The short time I spent negotiating with Sir, despite it not working out, showed me how important structure is. And now/when it’s not there, I miss it.
We had an agreed rule of a minimum of “good morning” and “good night” messages, plus the daily photo task. These were things that fit with whether I was by myself, or with TSH or Mr Biter.
I messed up once, and he asked me to write lines… “daily tasks are there to give me structure.” At the time I understood the words and intention but didn’t feel it on a deeper level. Now, I do.
Mr Biter is stepping up more, on the kinky fuckery. But he’s inconsistent. And sometimes I get good night messages and sometimes not.

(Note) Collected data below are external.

Calculated properties

Pd substituting for Cu in CoAuCuSn3 [P-3m1] (1 in 6) was studied in r²SCAN, where its lattice constant a equals 4.088 Å, its lattice parameter c equals 15.92 Å, its avg. dopant–NN distance (8 neighbors) equals 2.717 Å and its ΔV_atom/V_atom equals 0.537 %.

Task: estimate the DFT (PBE) result for orthorhombic NaLuTi2O6 (space group Amm2).
Answer: calculated lowest direct bandgap 2.959 eV

Q: What does vdW-DF-cx give for AgAlSeS (space group I212121)?
A: The calculated lowest direct bandgap is 1.715 eV.

Q: What does DFT (LDA) give for Mg2ZnO3 (space group P-3m1) (+2.4% biaxial strain in the (0001) plane, other dimensions held)?
A: The calculated lowest direct bandgap is 2.662 eV.

Task: estimate the DFT (PBEsol) result for orthorhombic ordered Mg0.75Zn0.25O (space group Imm2).
Answer: calculated lowest direct bandgap 2.726 eV

Task: estimate the HSE03 result for tetragonal SrAl2ZrO6 (space group P4/mmm).
Answer: calculated lowest direct bandgap 3.501 eV

Task: estimate the AM05 result for trigonal YGa2N3 (space group P3m1) (in the InGa2N3 lattice).
Answer: calculated lowest direct bandgap 1.543 eV

Q: What does DFT (PBEsol) give for a two-dimensional structure of P?
A: The calculated lowest direct bandgap is 0.693 eV.

Task: estimate the DFT (PBEsol) result for rhombohedral ordered LiTa0.5Nb0.5O3 (space group R-3) (biaxial ε∥ = -1%, (0001) plane).
Answer: calculated lowest direct bandgap 3.018 eV

Q: What does DFT (r2SCAN) give for AlBN2 (space group Cm) (+0.8% biaxial strain in the (100) plane)?
A: The calculated lowest direct bandgap is 3.995 eV.

Task: estimate the DFT (PBE) result for rhombohedral InGaZnO4 (space group R3m) (biaxial ε∥ = +1.6%, (0001) plane).
Answer: calculated lowest direct bandgap 1.099 eV
Experiment gives unstrained InGaZnO4 (R-3m) a band gap of 3.27 eV (powder, optical gap).

Q: What does PBEsol+U give for CdZn5S6 (space group P3m1) (at 1 GPa)?
A: The calculated lowest direct bandgap is 1.661 eV.

Q: What does PBE0 give for triclinic Li2ZnTiH8 (space group P-1) (-1.5% [001] uniaxial strain)?
A: The calculated lowest direct bandgap is 3.162 eV.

Yet he still wants me, ostensibly, to give him more in terms of kinky fuckery. The messaging, and sometimes the reality, is more D/s. But after Sir, I’m not sure how much more I want to, or can give him.
How can I give him more of my submissive side, even within just that scene, if he can’t give me a basic foundation?
And how do I establish a baseline? All these things are fluid, but I need to put something in place that means I don’t give too much of myself away. I don’t want to make myself overly vulnerable. It’s too much right now.
And is it fair to him, that my interaction with Sir has changed me to that extent?
The submission was always theoretical, until Sir. I knew it to be true, in my head and on a visceral level. But until him, I didn’t know for absolutely sure.
Now I do, and my boundaries have changed. How I work that back into pre-existing relationships, I’m not sure. But, it’s a thing.